The men’s side of the draw is primarily about three players as Rafael Nadal is out until at least next month. That lands the focus primarily on Djokovic, Federer and Murray. The biggest names remaining other than those three are former Australian Open finalist Jo-Wilifried Tsonga and Former U.S. Open Champion Juan Martin del Potro. 

Murray finally reached the pinnacle last summer with wins at Wimbledon in the Olympics and in the U.S. Open. He is in the bottom half of the men’s draw with Federer. Murray has a very tough part of the draw. Already through to the third round, he should breeze into the fourth. He will face Ricardas Bernakis of Lithuania next. 

His fourth-round match should occur against either 14th seeded Frenchman Gilles Simon or his countryman Gael Monfils.

Monfils could be a player to watch. He was out for most of the second half of last year with a knee injury. He upset the 18th seed, Alexandr Dolgopolov, in the first round. Murray holds a 3-2 career edge against Monfils. 

Murray and Del Potro have met six times, with Murray winning four times. Del Potro will likely have to play Marin Cilic in the fourth round. Delpo holds a 7-2 career advantage against the Croatian. Five of those seven matches have occurred in a Grand Slam or the Davis Cup. They have split two career meetings down under. 

Federer’s quarter of the draw includes Australian favorite Bernard Tomic, Canadian riser Milos Raonic and ninth-seeded French veteran Richard Gasquet. Barring a shocking upset, Federer should have no trouble reaching the semifinals. 

Fitting as the reward as the No. 1 seed and the No.1-ranked player, Novak Djokovic has a pretty clear path to the semifinals and possibly the finals. Nadal’s injury meant that one of the remaining three of the big four would not have as difficult a path to the finals. 

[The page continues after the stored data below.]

First-principles data

| formula | space group | system | method | remark | result |
|---|---|---|---|---|---|
| MgTa2N4 | Cmcm | C substituting for N (next to 2 Mg and 2 Ta), 1 in 24 | r²SCAN | - | calculated largest energy gap near the Fermi level 0.514 eV; calculated occupied-unoccupied gap 0.514 eV |
| B5SbAs4 | R3m | neutral B vacancy (site 3 of 5), 30-atom cell, from the pure elements | PBEsol | - | E_form 2.24 eV |
| SnI₂O₆F₂ | - | Cl at the O position (Cl_O) (site 1 of 3) in a sheet, 1 in 18 | PBEsol | doubtful | calculated largest energy gap near the Fermi level 1.524 eV |
| MgSc₂Se₄ spinel | - | - | PBEsol | doubtful | static k value 17.0 |
| SrCaSi4 | P-3m1 | - | PBEsol | - | average DOS within approximately ±0.2 eV of the Fermi level 0.209 states/eV per atom |
| Fe₅Ga(100) surface | Cmmm, #65 | 7.8 Å film | HSE12 | - | net magnetization 2.48 μB/atom |
| rock-salt ZrN | Fm-3m | Se substituting for N, 1 in 27 | r²SCAN | - | substitution energy E_sub 4.35 eV |
| MgCuP | P-62m | - | PET-OMat-S (machine-learned potential) | - | lowest optical-branch frequency at the BZ center (negative for an imaginary mode) 81.05 cm-1 |
| Ag₂CdSiS₂Se₂ | Fmm2, #42 | - | PBE0-1/3+SOC | - | calculated largest energy gap near the Fermi level 2.788 eV; calculated occupied-unoccupied gap 2.788 eV |
| ordered Cd₀.₂Hg₀.₈Te | I-4, #82 | neutral Te self-interstitial (Teᵢ), 30-atom cell | vdW-DF-cx | - | calculated occupied-unoccupied gap 0.048 eV |
| Y₅ScN₆(010) surface | C2/m, #12 | 5.1 Å film | HSE06 | - | ionisation energy 2.60 eV |
| Ag₇Cu₃ | P4mm, #99 | - | PBEsol | without LO-TO splitting | highest-frequency Γ mode without LO–TO splitting 222 cm-1 |
| titanite-type CaGe₂O₅ | C2/c, #15 | Ga at the Ge position (Ga_Ge) (6-fold site), 1 in 8 | DD-PBE0 | doubtful: the run may have ended in a false, metastable or unconverged electronic or spin state | maximum local spin moment 0.332 μ_B |
| Ni₃Bi₂Te₂ | - | slab model of the (001) surface, about 12 Å thick (on the ordered crystal's own axes), with Sb for the outermost Bi | r²SCAN | - | average DOS within approximately ±0.2 eV of the Fermi level 0.580 states/eV per atom |
| Ni₂AgCuIn₈(110) surface | P422, #89 | 13.9 Å film | HISS | doubtful: it includes the strain energy of another functional's geometry | E_surf 0.67 J m⁻² |
| Mo2VSnS8 | P3m1 | Sb substituting for Mo (site 1 of 2), 1 in 6 | rVV10 | - | average DOS within approximately ±0.4 eV of the Fermi level 0.316 states/eV per atom; spin polarization near the Fermi level -13.90 %; net μ_spin per cell 2.667 μ_B; maximum local spin moment 0.875 μ_B |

Djokovic will match up with Radek Stepanek in the third round. The winner will face either Sam Querrey or Stanislas Warwinka. The highest-seeded player in Djokovic’s quarter is Tomas Berdych of the Czech Republic. Berdych is certainly capable of pulling off an upset, but Djokovic should get through.

David Ferrer of Spain has been a consistent player throughout his career. He is seeded fourth in the Australian Open. He caught a break in the draw with eighth seed Janko Tipsarevic.

His next opponent is Marcos Baghdatis, whose best days are behind him. He has not advanced past the third round at a Major since 2009. Fellow Spaniard Nicolas Almagro and Polish up-and-comer Jerzy Janowicz.